The nominee to direct the Consumer Financial Protection Bureau told a panel of Senators that he would prefer using the agency’s supervisory tools rather than litigation to resolve problems.
Lawsuits can be very slow and are a “needlessly acrimonious way to resolve a problem," Corday said, according to the ABA.com. The agency’s supervisory powers offer “the prospect of resolving compliance issues more quickly and effectively without resorting to litigation.”
During Cordray’s confirmation hearing, ranking member of the Senate Banking Committee, Richard Shelby (R-Ala.) said too much authority was given to the director of the CFPB.
“The majority structured the bureau to grant its Director unprecedented authority over the lives of the American people without any effective checks,” Shelby said during his opening statement, according to ABA.com. “The director determines which rules are enacted and which enforcement actions are brought.”

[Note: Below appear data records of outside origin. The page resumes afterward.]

Neural-network predictions for real and hypothetical materials

According to ML-r2SCAN meta-GGA, BiHo4S2 (space group No. 63) has a plasma frequency of 2.31 eV.

According to ML-HSE06 + spin-orbit coupling, the Si1−xGex (x = 0.21875)/AlAs1−xPx (x = 0.0625) heterojunction, pseudomorphic on InSb(001) (remark: this method failed a lab check) has a hole barrier from the first layer into the second of 0.54 eV.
According to ML-r2SCAN, Sr$_{2}$Ga$_{3}$Si$_{2}$Ge$_{2}$ (C2/m) has a bulk modulus K of 57 GPa.

At the ML-r2SCAN level, Gd$_{3}$Zn$_{11}$ (017) (Immm) shows a surface formation energy of 1.2 J/m^2.

At the ML-r2SCAN level, Na2CaThHF9 (Cc) shows an effective mass of a hole (m*$_{h}$) of 16 m₀.

According to ML-r2SCAN, CaAlCrO$_{4}$ (P2$_{1}$/m) has an elastic shear modulus of 80 GPa.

## Er(HSO4)3 (P21/c)
ML-HSE06 results
electronic polarisability: 17.0 Å³ per formula unit

## YGa (P63/mmc), (0001) surface
ML-r2SCAN results
tensile surface stress averaged over directions: 0.79 N/m

## tetragonal F1 La1 Te1 (No. 129), at 300 K
ML-r2SCAN results
lattice thermal diffusivity: 2.17 mm²/s

## cubic Ir1 Ni1 Sc2 (No. 225)
ML-r2SCAN results
interband ε2 (1.25 eV): 17.7

## cubic Ga6 In1 O8 (No. 225)
ML-r2SCAN results
Poisson ratio: 0.334

## Pm-3m Sc3InN(110) on F-43m ZnTe(110)
ML-r²SCAN+rVV10 with HSE06 band edges results
remark: this method failed a lab check
hole barrier: 1.22 eV

## tetragonal As1 Au1 C2 Se4 Y9 (No. 123)
ML-r2SCAN results
absorption of a small sphere in water (700 to 1350 nm): 12.8 μm²/μm³

## cubic Au1 Cr4 Ga1 S8 (No. 216)
ML-DD-r²SCANH with spin-orbit coupling results
excess of the least direct gap over the band gap by DD-r2SCANH: 0.021 eV

## hexagonal O6 P2 Sr1 (No. 186), neutral oxygen vacancy, O-rich
ML-r2SCAN results
unrelaxed formation energy: 4.80 eV

## triclinic Cr3 Mo2 O24 V6 (No. 2)
ML-r²SCAN+U results
Curie Weiss temperature: 53 K

## cubic Ir4 La1 Sn1 (No. 216)
ML-r2SCAN results
sunlight absorbed by an opaque piece: 35.3 %

## hexagonal Ca2 Cs3 Rh8 Zn35 (No. 191)
ML-r2SCAN results
net moment: 0.000 μB/atom

## Sr2N2S (P42/mmc)
ML-r2SCAN results
hole mass (in the ab plane): 1.21 m_e

## cubic Ir1 Nb1 Pd1 Y1 (No. 216)
ML-r2SCAN results
interband ε2 (2 eV): 15.7

## hexagonal Ag1 Hf3 In3 Si2 (No. 189)
ML-r2SCAN results
elastic constant (C33): 157 GPa

## BeCd3Ge4P8 (P42/mmc), P on Be's site
ML-r²SCAN with HSE06 band edges results
remark: further charges may be stable
transition level below conduction band (+1/0): 0.26 eV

{"compound": "Cs₅AmInH₂I₃Br₄", "space_group": "P4mm", "method": "ML-r²SCAN+rVV10", "CBM effective mass [m_e]": 2.8}
{"compound": "Cu₂SiTe₃", "space_group": "Pnma", "system": "(010) surface", "method": "ML-r²SCAN", "IP [eV]": 4.67}
{"compound": "KF (100) [Fm3̄m] on Si (100) [Fd3̄m], fit 2", "method": "ML-r²SCAN+rVV10 with HSE06 band edges", "hole barrier from KF into Si [eV]": -5.13}
{"compound": "SrCaAcGa4Ir4", "space_group": "P-4", "system": "(001) surface", "method": "ML-r²SCAN", "vacuum work function [eV]": 2.57}
{"compound": "Ca₃Sn₆Te₆I₄Br₂", "space_group": "P6₃/mmc", "method": "ML-r²SCAN+rVV10", "estimated bandgap energy [eV]": 0.87}
{"compound": "NaNp2SiBr15", "space_group": "Pbcn", "method": "ML-HSE06", "estimated bandgap energy [eV]": 1.99}
{"compound": "amorphous Ti56Sn44 oxide", "method": "ML-r²SCAN+rVV10", "remark": "a learned potential made the glass", "ρ [g/cc]": 5.18}
{"compound": "cadmium(II) iodate", "space_group": "P2₁", "method": "ML-r²SCAN", "electronic part of the relative permittivity (εel)": 3.81}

Learned estimates of DFT results for real and hypothetical materials

In0.375Al0.3125Ga0.3125P/GaSb0.0625P0.9375, strained to Al0.8125Ga0.1875P (110) / ML-HSE06 + spin-orbit coupling (remark: this method failed a lab check) / conduction band lineup (GaP0.9375Sb0.0625 measured from In0.375Al0.3125Ga0.3125P) 0.37 eV
In0.25Ga0.75As0.25Sb0.75/InAs0.375P0.375Sb0.25, strained to InAs (001) / ML-HSE06 + spin-orbit coupling (remark: this method failed a lab check) / conduction band lineup (InAs0.375P0.375Sb0.25 measured from In0.25Ga0.75As0.25Sb0.75) -0.33 eV
AlSb/Ga0.6875Al0.3125Sb, strained to InAs (001) / ML-HSE06 + spin-orbit coupling (remark: this method failed a lab check) / conduction band lineup (Al0.3125Ga0.6875Sb measured from AlSb) -0.12 eV
Ge0.5625Si0.4375/Ge0.28125Si0.71875, strained to In0.4375Al0.5625P (001) / ML-HSE06 + spin-orbit coupling (remark: this method failed a lab check) / conduction band lineup (Si0.71875Ge0.28125 measured from Si0.4375Ge0.5625) -0.25 eV
Ga0.0625In0.9375As/Ga0.375In0.625As, strained to InAs (001) / ML-HSE06 + spin-orbit coupling (remark: this method failed a lab check) / conduction band lineup (In0.625Ga0.375As measured from In0.9375Ga0.0625As) 0.04 eV
Ga0.625In0.375P/Ga0.8125Al0.1875As, strained to GaAs (001) / ML-HSE06 + spin-orbit coupling (remark: this method failed a lab check) / conduction band lineup (Al0.1875Ga0.8125As measured from In0.375Ga0.625P) -0.10 eV
In0.9375Al0.0625As0.875Sb0.125/Al0.9375Ga0.0625As0.4375Sb0.5625, strained to GaSb (001) / ML-HSE06 + spin-orbit coupling (remark: this method failed a lab check) / conduction band lineup (Al0.9375Ga0.0625As0.4375Sb0.5625 measured from In0.9375Al0.0625As0.875Sb0.125) 1.03 eV
MgTe0.5625S0.4375/CdSe, strained to GaAs (001) / ML-HSE06 + spin-orbit coupling (remark: this method failed a lab check) / conduction band lineup (CdSe measured from MgS0.4375Te0.5625) -1.21 eV
MgSe/Hg0.4375Cd0.5625S0.5625Se0.4375, strained to InP (001) / ML-HSE06 + spin-orbit coupling (remark: this method failed a lab check) / conduction band lineup (Hg0.4375Cd0.5625S0.5625Se0.4375 measured from MgSe) -1.58 eV
Al0.875Ga0.125As/Hg0.1875Cd0.5Mg0.3125S on GaAs(001) / ML-HSE06 + spin-orbit coupling (remark: this method failed a lab check) / conduction band lineup (Hg0.1875Cd0.5Mg0.3125S measured from Al0.875Ga0.125As) -0.86 eV
In0.5625Ga0.4375P/AlAs on GaAs(110) / ML-HSE06 + spin-orbit coupling (remark: this method failed a lab check) / conduction band lineup (AlAs measured from In0.5625Ga0.4375P) -0.02 eV
GaSb/Si0.0625Ge0.9375 on GaSb(001) / ML-HSE06 + spin-orbit coupling (remark: this method failed a lab check) / conduction band lineup (Si0.0625Ge0.9375 measured from GaSb) -0.71 eV
In0.125Al0.5Ga0.375N/Ga0.75In0.25N, strained to GaN (0001) / ML-HSE06 + spin-orbit coupling (remark: this method failed a lab check) / conduction band lineup (In0.25Ga0.75N measured from In0.125Al0.5Ga0.375N) -0.85 eV
MgTe0.625Se0.375/InP, strained to GaSb (001) / ML-HSE06 + spin-orbit coupling (remark: this method failed a lab check) / conduction band lineup (InP measured from MgSe0.375Te0.625) -1.17 eV
In0.75Ga0.25P/Al0.5Ga0.5As0.375Sb0.625 on InP(001) / ML-HSE06 + spin-orbit coupling (remark: this method failed a lab check) / conduction band lineup (Al0.5Ga0.5As0.375Sb0.625 measured from In0.75Ga0.25P) 0.67 eV
In0.25Al0.0625Ga0.6875As/Al0.125Ga0.875As0.75P0.25, strained to GaAs (001) / ML-HSE06 + spin-orbit coupling (remark: this method failed a lab check) / conduction band lineup (Al0.125Ga0.875As0.75P0.25 measured from In0.25Al0.0625Ga0.6875As) 0.38 eV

Cordray told the senators that he is committed to consumer protection and that his prior roles as a county and state treasurer taught him that “there is no such thing as a one-size-fits-all solution as we seek to aid those who want to do the right thing and, when necessary, to thwart those who seek to take advantage of others,” ABA.com reports.
Cordray also included in his testimony his support for streamlining current regulations, as is being done for mortgage disclosures.
Corday has a tough confirmation battle ahead as Senate Republicans remain dedicated to changing the structure of the CFPB to replace the director position with a bipartisan commission.